■ YOUR INSTRUCTIONS:
Return exactly the lines of the records below, starting at the line that contains "Answer: formation energy with Fermi level in mid gap 0.32" and ending at the line that contains "D_calc: 5.62 g/cm³", with both of those lines kept.
· · · · ·
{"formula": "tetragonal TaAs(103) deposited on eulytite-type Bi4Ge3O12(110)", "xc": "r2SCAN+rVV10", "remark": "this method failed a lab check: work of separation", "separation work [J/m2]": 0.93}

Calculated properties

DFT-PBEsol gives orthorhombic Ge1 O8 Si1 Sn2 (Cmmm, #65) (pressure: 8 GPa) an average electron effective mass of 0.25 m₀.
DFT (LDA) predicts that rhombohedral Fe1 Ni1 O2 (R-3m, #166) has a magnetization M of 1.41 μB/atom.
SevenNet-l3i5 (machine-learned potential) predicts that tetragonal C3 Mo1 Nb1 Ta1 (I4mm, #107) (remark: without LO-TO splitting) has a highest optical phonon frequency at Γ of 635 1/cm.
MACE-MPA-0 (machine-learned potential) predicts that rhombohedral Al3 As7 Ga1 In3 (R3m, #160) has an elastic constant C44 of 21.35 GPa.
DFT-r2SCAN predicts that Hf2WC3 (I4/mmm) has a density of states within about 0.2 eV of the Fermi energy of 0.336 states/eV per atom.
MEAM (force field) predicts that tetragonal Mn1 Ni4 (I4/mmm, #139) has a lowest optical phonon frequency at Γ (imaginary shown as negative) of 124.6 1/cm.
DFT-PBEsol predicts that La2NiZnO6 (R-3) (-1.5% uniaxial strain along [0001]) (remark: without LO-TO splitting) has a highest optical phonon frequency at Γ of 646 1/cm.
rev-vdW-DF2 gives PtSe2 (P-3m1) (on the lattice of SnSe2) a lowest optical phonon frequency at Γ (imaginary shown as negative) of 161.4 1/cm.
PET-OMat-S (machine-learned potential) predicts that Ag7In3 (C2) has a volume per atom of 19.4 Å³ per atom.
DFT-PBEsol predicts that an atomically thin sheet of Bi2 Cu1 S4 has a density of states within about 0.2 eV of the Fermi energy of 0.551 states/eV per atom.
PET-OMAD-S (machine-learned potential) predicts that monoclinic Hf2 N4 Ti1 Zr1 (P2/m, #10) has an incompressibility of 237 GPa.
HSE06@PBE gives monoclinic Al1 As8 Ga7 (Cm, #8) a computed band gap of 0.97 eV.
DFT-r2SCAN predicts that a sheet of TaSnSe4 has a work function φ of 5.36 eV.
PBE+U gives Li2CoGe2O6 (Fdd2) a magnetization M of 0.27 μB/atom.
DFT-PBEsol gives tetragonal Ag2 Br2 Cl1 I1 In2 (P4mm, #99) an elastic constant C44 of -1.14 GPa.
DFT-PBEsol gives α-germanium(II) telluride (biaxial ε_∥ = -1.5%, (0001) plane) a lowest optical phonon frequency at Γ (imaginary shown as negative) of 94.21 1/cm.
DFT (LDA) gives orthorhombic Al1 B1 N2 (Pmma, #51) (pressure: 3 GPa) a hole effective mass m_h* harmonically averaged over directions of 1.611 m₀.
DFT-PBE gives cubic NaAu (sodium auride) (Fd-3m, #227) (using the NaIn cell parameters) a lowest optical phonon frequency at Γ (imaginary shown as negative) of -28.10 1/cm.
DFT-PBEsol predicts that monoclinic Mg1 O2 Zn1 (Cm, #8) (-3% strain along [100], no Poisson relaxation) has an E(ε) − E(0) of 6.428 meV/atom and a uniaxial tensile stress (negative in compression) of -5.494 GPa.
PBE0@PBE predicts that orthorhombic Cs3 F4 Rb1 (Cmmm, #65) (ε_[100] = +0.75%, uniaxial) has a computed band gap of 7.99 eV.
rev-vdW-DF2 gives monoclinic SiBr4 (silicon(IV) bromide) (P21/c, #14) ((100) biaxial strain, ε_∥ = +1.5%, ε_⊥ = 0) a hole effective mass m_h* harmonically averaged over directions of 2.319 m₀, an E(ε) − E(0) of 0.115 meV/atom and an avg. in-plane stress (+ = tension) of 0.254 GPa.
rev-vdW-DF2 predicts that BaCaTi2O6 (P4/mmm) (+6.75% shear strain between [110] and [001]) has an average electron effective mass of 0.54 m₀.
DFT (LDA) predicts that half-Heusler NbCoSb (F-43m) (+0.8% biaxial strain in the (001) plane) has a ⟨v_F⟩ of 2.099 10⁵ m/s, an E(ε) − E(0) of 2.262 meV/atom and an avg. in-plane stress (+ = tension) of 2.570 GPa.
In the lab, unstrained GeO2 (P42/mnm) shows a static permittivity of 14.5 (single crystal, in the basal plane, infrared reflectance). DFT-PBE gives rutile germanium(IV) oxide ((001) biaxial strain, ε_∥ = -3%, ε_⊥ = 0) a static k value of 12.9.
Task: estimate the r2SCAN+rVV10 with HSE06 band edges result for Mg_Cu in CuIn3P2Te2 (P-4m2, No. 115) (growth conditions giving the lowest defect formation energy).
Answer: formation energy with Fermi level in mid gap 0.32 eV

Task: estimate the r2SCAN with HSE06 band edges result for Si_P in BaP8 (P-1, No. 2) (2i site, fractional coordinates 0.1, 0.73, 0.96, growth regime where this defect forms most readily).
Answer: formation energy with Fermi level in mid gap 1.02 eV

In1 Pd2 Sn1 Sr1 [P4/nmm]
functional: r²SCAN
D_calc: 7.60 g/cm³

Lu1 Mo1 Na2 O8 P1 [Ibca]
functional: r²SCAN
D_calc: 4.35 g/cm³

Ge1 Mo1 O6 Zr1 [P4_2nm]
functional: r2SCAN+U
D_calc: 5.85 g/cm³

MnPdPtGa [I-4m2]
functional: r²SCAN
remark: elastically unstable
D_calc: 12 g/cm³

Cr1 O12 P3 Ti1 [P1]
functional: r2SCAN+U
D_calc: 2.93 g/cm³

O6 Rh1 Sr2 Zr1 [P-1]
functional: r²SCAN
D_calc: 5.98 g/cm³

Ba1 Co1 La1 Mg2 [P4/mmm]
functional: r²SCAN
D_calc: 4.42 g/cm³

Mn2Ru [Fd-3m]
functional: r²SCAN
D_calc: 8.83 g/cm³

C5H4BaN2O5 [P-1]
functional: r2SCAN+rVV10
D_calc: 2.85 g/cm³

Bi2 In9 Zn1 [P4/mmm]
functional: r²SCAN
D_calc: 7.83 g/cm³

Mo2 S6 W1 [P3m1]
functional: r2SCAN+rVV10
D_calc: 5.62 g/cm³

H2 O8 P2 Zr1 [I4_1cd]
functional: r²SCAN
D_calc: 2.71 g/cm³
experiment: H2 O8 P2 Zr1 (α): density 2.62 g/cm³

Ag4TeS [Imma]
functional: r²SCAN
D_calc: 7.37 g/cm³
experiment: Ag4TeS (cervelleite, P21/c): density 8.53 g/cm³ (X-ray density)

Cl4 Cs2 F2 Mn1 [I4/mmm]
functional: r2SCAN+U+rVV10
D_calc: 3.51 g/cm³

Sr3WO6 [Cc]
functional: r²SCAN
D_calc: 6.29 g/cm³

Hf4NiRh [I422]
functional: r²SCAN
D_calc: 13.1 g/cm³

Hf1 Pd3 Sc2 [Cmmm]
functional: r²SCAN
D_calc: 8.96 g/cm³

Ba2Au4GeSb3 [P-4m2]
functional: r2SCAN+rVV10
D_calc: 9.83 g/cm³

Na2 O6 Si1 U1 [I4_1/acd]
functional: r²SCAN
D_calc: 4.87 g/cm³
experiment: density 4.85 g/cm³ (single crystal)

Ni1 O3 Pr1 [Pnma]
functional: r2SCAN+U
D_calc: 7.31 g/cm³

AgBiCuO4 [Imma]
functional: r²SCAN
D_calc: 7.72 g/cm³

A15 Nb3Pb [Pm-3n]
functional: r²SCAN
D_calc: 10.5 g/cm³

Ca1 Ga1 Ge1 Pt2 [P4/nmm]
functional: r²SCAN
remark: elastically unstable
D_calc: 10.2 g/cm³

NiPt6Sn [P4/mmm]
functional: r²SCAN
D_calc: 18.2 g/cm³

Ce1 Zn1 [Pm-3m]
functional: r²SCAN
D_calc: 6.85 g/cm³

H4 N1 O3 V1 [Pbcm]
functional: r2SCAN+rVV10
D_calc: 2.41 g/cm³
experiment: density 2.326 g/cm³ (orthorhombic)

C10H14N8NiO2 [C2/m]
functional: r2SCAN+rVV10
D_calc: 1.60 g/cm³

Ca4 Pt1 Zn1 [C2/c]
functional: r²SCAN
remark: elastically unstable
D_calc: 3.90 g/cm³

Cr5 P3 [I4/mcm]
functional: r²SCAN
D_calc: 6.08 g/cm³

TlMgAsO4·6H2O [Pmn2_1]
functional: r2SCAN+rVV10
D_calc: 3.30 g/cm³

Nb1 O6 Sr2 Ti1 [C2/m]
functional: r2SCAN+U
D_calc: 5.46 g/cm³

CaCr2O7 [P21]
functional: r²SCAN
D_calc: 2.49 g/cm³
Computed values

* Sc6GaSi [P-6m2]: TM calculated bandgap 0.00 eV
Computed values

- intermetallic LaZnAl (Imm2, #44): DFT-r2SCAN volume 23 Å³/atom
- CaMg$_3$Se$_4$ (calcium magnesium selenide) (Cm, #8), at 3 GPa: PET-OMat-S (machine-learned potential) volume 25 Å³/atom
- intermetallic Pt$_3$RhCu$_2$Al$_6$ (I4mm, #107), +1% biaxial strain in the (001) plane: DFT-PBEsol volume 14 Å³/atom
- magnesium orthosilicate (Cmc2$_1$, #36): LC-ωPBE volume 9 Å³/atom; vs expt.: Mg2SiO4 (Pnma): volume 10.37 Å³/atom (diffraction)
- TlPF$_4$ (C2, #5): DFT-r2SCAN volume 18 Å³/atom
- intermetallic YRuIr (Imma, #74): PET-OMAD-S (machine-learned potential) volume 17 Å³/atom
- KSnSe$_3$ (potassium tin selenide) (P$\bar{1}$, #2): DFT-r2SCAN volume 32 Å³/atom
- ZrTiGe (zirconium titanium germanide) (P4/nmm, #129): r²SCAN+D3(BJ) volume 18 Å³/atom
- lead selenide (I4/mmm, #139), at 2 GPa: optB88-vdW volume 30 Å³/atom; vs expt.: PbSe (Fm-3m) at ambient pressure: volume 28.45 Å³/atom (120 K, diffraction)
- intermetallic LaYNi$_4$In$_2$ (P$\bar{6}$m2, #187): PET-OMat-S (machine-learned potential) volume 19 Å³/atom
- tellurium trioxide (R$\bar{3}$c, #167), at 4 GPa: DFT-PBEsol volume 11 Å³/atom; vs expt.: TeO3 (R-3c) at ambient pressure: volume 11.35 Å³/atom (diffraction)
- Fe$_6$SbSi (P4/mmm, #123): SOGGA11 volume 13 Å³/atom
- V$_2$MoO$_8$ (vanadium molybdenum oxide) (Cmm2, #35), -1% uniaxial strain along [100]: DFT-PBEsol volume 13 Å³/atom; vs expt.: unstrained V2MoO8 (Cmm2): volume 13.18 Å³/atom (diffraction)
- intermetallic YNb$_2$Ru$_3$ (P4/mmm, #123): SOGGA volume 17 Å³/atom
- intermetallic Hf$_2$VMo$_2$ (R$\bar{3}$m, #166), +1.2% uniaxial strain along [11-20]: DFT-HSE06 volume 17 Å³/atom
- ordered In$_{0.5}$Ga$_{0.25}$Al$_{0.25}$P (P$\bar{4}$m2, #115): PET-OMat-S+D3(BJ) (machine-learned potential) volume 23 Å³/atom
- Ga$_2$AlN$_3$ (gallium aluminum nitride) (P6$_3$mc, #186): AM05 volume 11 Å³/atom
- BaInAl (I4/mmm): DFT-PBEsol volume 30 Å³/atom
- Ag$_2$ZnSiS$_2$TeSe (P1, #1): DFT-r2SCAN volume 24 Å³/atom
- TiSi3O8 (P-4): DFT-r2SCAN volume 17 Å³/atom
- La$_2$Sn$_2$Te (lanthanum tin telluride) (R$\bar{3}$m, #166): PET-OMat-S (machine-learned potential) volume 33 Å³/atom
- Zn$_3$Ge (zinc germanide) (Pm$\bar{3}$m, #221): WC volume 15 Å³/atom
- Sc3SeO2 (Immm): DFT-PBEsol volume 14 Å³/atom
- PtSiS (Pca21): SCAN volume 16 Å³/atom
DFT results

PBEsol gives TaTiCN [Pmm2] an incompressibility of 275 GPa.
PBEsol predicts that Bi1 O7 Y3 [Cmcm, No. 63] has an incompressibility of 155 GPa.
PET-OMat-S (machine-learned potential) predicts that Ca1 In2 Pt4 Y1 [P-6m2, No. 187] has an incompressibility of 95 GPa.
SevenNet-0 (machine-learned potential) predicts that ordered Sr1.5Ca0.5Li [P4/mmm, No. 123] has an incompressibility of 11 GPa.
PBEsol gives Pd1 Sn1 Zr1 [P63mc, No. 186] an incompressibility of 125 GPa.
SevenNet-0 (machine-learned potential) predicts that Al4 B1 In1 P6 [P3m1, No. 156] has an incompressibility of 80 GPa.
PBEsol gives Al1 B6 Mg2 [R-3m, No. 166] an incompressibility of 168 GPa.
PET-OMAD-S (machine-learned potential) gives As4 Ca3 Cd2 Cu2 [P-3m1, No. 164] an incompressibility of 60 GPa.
· · · · ·
■ TASK RESULT:
Answer: formation energy with Fermi level in mid gap 0.32 eV

Task: estimate the r2SCAN with HSE06 band edges result for Si_P in BaP8 (P-1, No. 2) (2i site, fractional coordinates 0.1, 0.73, 0.96, growth regime where this defect forms most readily).
Answer: formation energy with Fermi level in mid gap 1.02 eV

In1 Pd2 Sn1 Sr1 [P4/nmm]
functional: r²SCAN
D_calc: 7.60 g/cm³

Lu1 Mo1 Na2 O8 P1 [Ibca]
functional: r²SCAN
D_calc: 4.35 g/cm³

Ge1 Mo1 O6 Zr1 [P4_2nm]
functional: r2SCAN+U
D_calc: 5.85 g/cm³

MnPdPtGa [I-4m2]
functional: r²SCAN
remark: elastically unstable
D_calc: 12 g/cm³

Cr1 O12 P3 Ti1 [P1]
functional: r2SCAN+U
D_calc: 2.93 g/cm³

O6 Rh1 Sr2 Zr1 [P-1]
functional: r²SCAN
D_calc: 5.98 g/cm³

Ba1 Co1 La1 Mg2 [P4/mmm]
functional: r²SCAN
D_calc: 4.42 g/cm³

Mn2Ru [Fd-3m]
functional: r²SCAN
D_calc: 8.83 g/cm³

C5H4BaN2O5 [P-1]
functional: r2SCAN+rVV10
D_calc: 2.85 g/cm³

Bi2 In9 Zn1 [P4/mmm]
functional: r²SCAN
D_calc: 7.83 g/cm³

Mo2 S6 W1 [P3m1]
functional: r2SCAN+rVV10
D_calc: 5.62 g/cm³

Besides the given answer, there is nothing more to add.